Jones also conceded the possibility that the world was warmer in medieval times than now — suggesting global warming may not be a man-made phenomenon.

He also said that for the past 15 years there has been no ‘statistically significant’ warming.

The admissions will be seized on by sceptics as fresh evidence that there are serious flaws at the heart of the science of climate change and the orthodoxy that recent rises in temperature are largely man-made.

Jones has been in the spotlight since he stepped down as director of the University of East Anglia’s Climatic Research Unit after the leaking of emails that sceptics claim show scientists were manipulating data.

The raw data, collected from hundreds of weather stations around the world and analysed by his unit, has been used for years to bolster efforts by the United Nation’s Intergovernmental Panel on Climate Change (IPCC) to press governments to cut carbon dioxide emissions. The panel is headed by Rajendra Pachauri of The Energy Research Institute in New Delhi.

Following the leak of the emails, Jones has been accused of ‘scientific fraud’ for allegedly deliberately suppressing information and refusing to share vital data with critics.

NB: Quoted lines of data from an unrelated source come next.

Formula  Space group  System  experimental value  Method  Remark  Result
RbBrCl$_{2}$  R$\bar{3}$m  point defect Br$_{\mathrm{Cl}}^{0}$, 48-atom cell  -  DFT-PBEsol  -  calculated widest band gap in the vicinity of the Fermi level 2.234 eV; calculated energy of the lowest unoccupied state relative to the highest occupied state 2.234 eV
La$_{2}$ScTaO$_{7}$  Imma  point defect Sn$_{\mathrm{Sc}}$, 1 in 4  -  DFT-HSE06  -  calculated widest band gap in the vicinity of the Fermi level 4.742 eV; calculated energy of the lowest unoccupied state relative to the highest occupied state 0.000 eV; total magnetic moment per cell 1 μB; maximum site-projected spin moment 0.130 μB
Cs2AgCl7  C2/m  neutral Cl vacancy (4-fold site), 30-atom cell  -  HSEsol  doubtful: the run may have ended in a false, metastable or unconverged electronic or spin state  calculated widest band gap in the vicinity of the Fermi level 1.216 eV; calculated energy of the lowest unoccupied state relative to the highest occupied state 0.000 eV; maximum site-projected spin moment 0.185 μB
Sr$_{2}$ScBiO$_{6}$  P2$_{1}$/c  point defect Hf$_{\mathrm{Sc}}$, 1 in 4  -  DFT-PBEsol  doubtful: the cell may not be fully relaxed  calculated widest band gap in the vicinity of the Fermi level 1.954 eV
MnSe (manganese(II) selenide)  P4/nmm  -  MnSe (NaCl type, Fm-3m): band gap = 2.5 eV  r2SCAN+rVV10  -  calculated widest band gap in the vicinity of the Fermi level 1.651 eV; calculated energy of the lowest unoccupied state relative to the highest occupied state 1.651 eV
HgZn$_{5}$S$_{3}$Te$_{3}$  P3m1  -  -  DFT-HSE06  -  calculated widest band gap in the vicinity of the Fermi level 0.288 eV; calculated energy of the lowest unoccupied state relative to the highest occupied state 0.288 eV
YScO$_{3}$ (yttrium scandate)  R$\bar{3}$  -  YScO3 (phase not stated): band gap = 5.8 eV (film, co-sputtered on Ge)  DFT-HSE06  -  calculated widest band gap in the vicinity of the Fermi level 6.213 eV; calculated energy of the lowest unoccupied state relative to the highest occupied state 6.213 eV
C-type gadolinium(III) oxide  -  point defect In$_{\mathrm{Gd}}$ (site 1 of 2), 1 in 16  undoped Gd2O3 (cubic, Ia-3): band gap = 5.4 eV  DFT-HSE06  -  calculated widest band gap in the vicinity of the Fermi level 4.623 eV; calculated energy of the lowest unoccupied state relative to the highest occupied state 4.623 eV; total magnetic moment per cell 105 μB; maximum site-projected spin moment 6.928 μB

More scientists have come out expressing doubts about the IPCC’s claims that there was “unequivocal” evidence that global warming was taking place and that this was a product of man-made carbon emissions.

“The temperature records cannot be relied on as indicators of global change,” said John Christy, professor of atmospheric science at the University of Alabama in Huntsville, a former lead author on the Intergovernmental Panel on Climate Change , told the Times of London on Monday.

Christy and other scientists have focussed on the thousands of weather stations across the globe used to collect temperature data for the past 150 years.

They believe these stations have been measuring increasingly higher temperatures because of urbanisation, changes in land use and, in many cases, being moved to different locations.

Christy has published papers looking at these effects in east Africa, California and Alabama. “The story is the same for each one,” he told The Times.

“The popular data sets show a lot of warming but the apparent temperature rise was actually caused by local factors affecting the weather stations, such as land development.”

Similar criticisms have been made by Professor Ross McKitrick, of the University of Guelph, Canada.

He was invited by the IPCC panel to review its last report and, as a consequence, became a strong critic of the panel and its methods.

In a later study of the panel’s methods, he said, “We concluded, with overwhelming statistical significance, that the IPCC’s climate data are contaminated with surface effects from industrialisation and data quality problems. These add up to a large warming bias.”